SHILLONG/GUWAHATI, June 17: The prices of vegetables have shot up in Shillong and Guwahati due to rains and other factors, raising concerns among people about the cost of living and affordability of essential goods.
In Guwahati, the prices of potato and onion have gone up from Rs 25 a kg to Rs 30 a kg and Rs 30 a kg to Rs 40 a kg respectively. In Shillong, potato is being sold at Rs 35-40 a kg and onion at Rs 40-45 a kg.
There is a steep increase in the price of tomato. It costs Rs 60 a kg in Guwahati, up from Rs 40 a kg. In Shillong, it is being sold at Rs 60-65 a kg.
Green chillies in Guwahati are priced at Rs 200 a kg. In Shillong, they cost Rs 280-300 a kg.
The price of French beans in Guwahati has seen a sharp increase – from Rs 60 a kg to Rs 140 a kg. It is Rs 150-160 a kg in Shillong. The price of ridge gourds has slightly decreased in Guwahati to Rs 70-80 a kg from Rs 100 a kg.
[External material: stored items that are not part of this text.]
{"formula": "LiScBiNbO6", "sg": "Pm", "xc": "GGA-PBEsol", "remark": "doubtful", "electron effective mass [m_e]": 1.50}
{"formula": "tetragonal perovskite HfO₃Sr", "xc": "r²SCAN", "electron effective mass [m_e]": 0.61}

First-principles data

| Formula | Space group | Case | Method | Remark | ⟨dNN⟩ [Å] | Height difference between the highest and lowest nuclei in the film [Å] | Shortest interatomic distance [Å] |
|---|---|---|---|---|---|---|---|
| Pb6S2SeTe3 | C2/m | (010) surface, 6.6 Å film | r2SCAN | - | 2.921 | 4.746 | 2.748 |
| CuPdLa2 | Amm2 | (010) slab, 3.9 Å film | r2SCAN | - | 2.847 | 2.753 | 2.771 |
| SnMgBaAs2 | Cmc21 | (100) slab, 6.8 Å film | PBEsol | - | 2.714 | 5.111 | 2.532 |
| ZrNbNiP | P21/m | (010) surface, 5.3 Å film | r2SCAN | - | 2.392 | 3.796 | 2.234 |
| WTi2B2 | P4/mbm | (100) slab, 12.0 Å film | r2SCAN | - | 2.121 | 10.94 | 1.736 |
| ordered CaZnSi0.5Ge0.5 | P-6m2 | (11-20) slab, 4.2 Å film | r2SCAN | - | 2.563 | 2.094 | 2.341 |
| Cr3NAs | I4/mcm | (100) surface, 10.5 Å film | r2SCAN | doubtful | 2.055 | 10.26 | 1.894 |
| RbO2F2 | C2/m | (010) slab, 8.8 Å film | PBEsol | - | 1.807 | 5.875 | 1.166 |
| Ni2RhSc4 | R-3m | (0001) slab, 14.4 Å film | r2SCAN | - | 2.681 | 12.68 | 2.657 |
| ZrAuZn2 | F-43m | (110) surface, 11.4 Å film | r2SCAN | - | 2.707 | 10.25 | 2.644 |
| Ta3Al2 | P4/mbm | (100) surface, 17.3 Å film | r2SCAN | - | 2.597 | 16.10 | 2.467 |
| NbTiO4 | I41md | (110) slab, 7.1 Å film | r2SCAN | - | 1.896 | 6.678 | 1.818 |
| Y6CSe3S2 | C2/m | (100) slab, 9.5 Å film | r2SCAN | - | 2.624 | 9.065 | 2.408 |
| Ba3Ge4 | Immm | (100) slab, 6.4 Å film | r2SCAN | - | 2.903 | 4.813 | 2.449 |
| ordered Ga0.6Al0.4P0.8Sb0.2 | Cm | (010) slab, 5.9 Å film | HSE06 | - | 2.372 | 4.867 | 2.318 |
| Hf3Co2Ge4 | C2/m | (010) slab, 6.0 Å film | PBEsol | - | 2.439 | 4.433 | 2.222 |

Calculated properties

- Zr3TiVN5 [Imm2]: PBEsol (remark: not the ground state) V/N 10.8 A^3/atom
- MnFe2Ni3 (101) surface [P4/mmm], 4.8 Å film: MEAM (force field) surface formation energy 2.03 J m⁻²
- Zr8In2C3N3 [P-3m1], W dopant on a Zr site (next to 6 C), 1 in 24: r2SCAN+SOC (remark: doubtful: it includes the strain energy of another functional's geometry) ΔE_sub 2.24 eV
- body-centered cubic gold: LDA density of states N(E) averaged over approximately E_F ± 0.4 eV 0.285 states/eV per atom
- Nb4SbSe8 [F-43m], (001) surface, 10.6 Å film: HISS density of states N(E) averaged over approximately E_F ± 0.2 eV 0.247 states/eV per atom
- SrCa2Te3 (001) surface [Immm], 6.8 Å film: HSE06 average nearest-neighbor distance 3.184 Å, extent of the slab's atomic coordinates along the surface normal 4.823 Å, min. internuclear distance 3.107 Å
- silver tantalate [R-3c], Nb dopant on a Ta site, 1 in 8: HSE06 calculated maximum bandgap in the neighbourhood of the Fermi energy 3.136 eV, calculated energy gap between occupied and unoccupied states 3.136 eV
- ordered Ag2HgSi0.5Ge0.5S4 [Pm]: HSE06 average nearest-neighbor distance around Si (CN = 4) 2.135 Å, average nearest-neighbor distance around Ge (CN = 4) 2.224 Å
- BaMgAu2Al2 (11-20) surface [P-3m1], 4.5 Å film: mBEEF electron work function 3.70 eV
- Tl2ZrBr6 [R-3], Pb dopant on a Tl site, 1 in 8: r2SCAN+rVV10 M_tot per cell 1 Bohr magnetons, maximum atom-resolved spin moment 0.180 Bohr magnetons
- Ti2NbZn3 [P4/mmm], (110) surface, 6.0 Å film: HSE06 (remark: doubtful: it includes the strain energy of another functional's geometry) surface formation energy 2.04 J m⁻²
- Ni2CuIn [I-4m2], neutral Ni vacancy (site 2 of 2), 32-atom cell, from the pure elements: r2SCAN E_form 0.44 eV
- Sn5S8Se2 [C2/m], sheet, 2 layers: rVV10 hole effective mass (harmonic mean over directions) 0.471 m_e
- NbNi [P4/mmm], (110) surface, 3.8 Å film: LDA (remark: doubtful: it includes the strain energy of another functional's geometry) surface formation energy 2.45 J m⁻²
- TiNiAl2 [Cmcm]: MEAM (force field) (remark: doubtful: it relaxed to a cell whose proportions differ from the given one's by over 8%) lowest zone-center optical phonon frequency (negative if imaginary) 146.7 1/cm
- HfPtPd2 [Cmcm], (001) surface, 4.6 Å film: HSE06 (remark: doubtful: it includes the strain energy of another functional's geometry) surface formation energy 1.67 J m⁻²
DFT results

With ωB97M-V/SMD//B3LYP-D4, we obtain for the intermediate in the aqueous cleavage of the B-F bond of [B(OH)F2-F]⁻ by water (helped by HF) (3 further explicit waters, etchant at 1 mol/L, dissociative path; at this point: with the bond broken and nothing in its place) a B-F Wiberg bond order (bond to the leaving group) of 0.09, an intrinsic atomic orbital charge on the central B of 1.11 e and an intrinsic atomic orbital charge on the leaving F of -0.57 e.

Crystal; Symmetry; Method; Magnetization M [μB/atom]
Ga2 Mg1 Se4; R-3m; HSE06+D3; 0.0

It costs more or less the same in Shillong.
The prices of fruits have also gone up. Mangoes (Langra) are priced at Rs 100 a kg in both cities, up from Rs 80 a kg in Guwahati. Plums cost Rs 160 a kg in Guwahati and Rs 180-200 a kg in Shillong. Apples are priced at Rs 200-250 a kg, while the price of bananas ranges from Rs 100 to Rs 120 a dozen in Shillong.
The prices of grocery items are relatively stable. In Guwahati, rice (Barpeta Aijong and BPT) costs Rs 50-55 per kg, while Shillong reports stable prices without specific varieties mentioned. Lentil (Masoor and Moong) in Guwahati is priced at Rs 100 and Rs 120 a kg respectively. They cost around Rs 140 a kg in Shillong. The price of mustard oil in Guwahati has increased by Rs 10-15, now costing Rs 140-180 per litre. Their prices in Shillong range from Rs 140 to Rs 170 a litre.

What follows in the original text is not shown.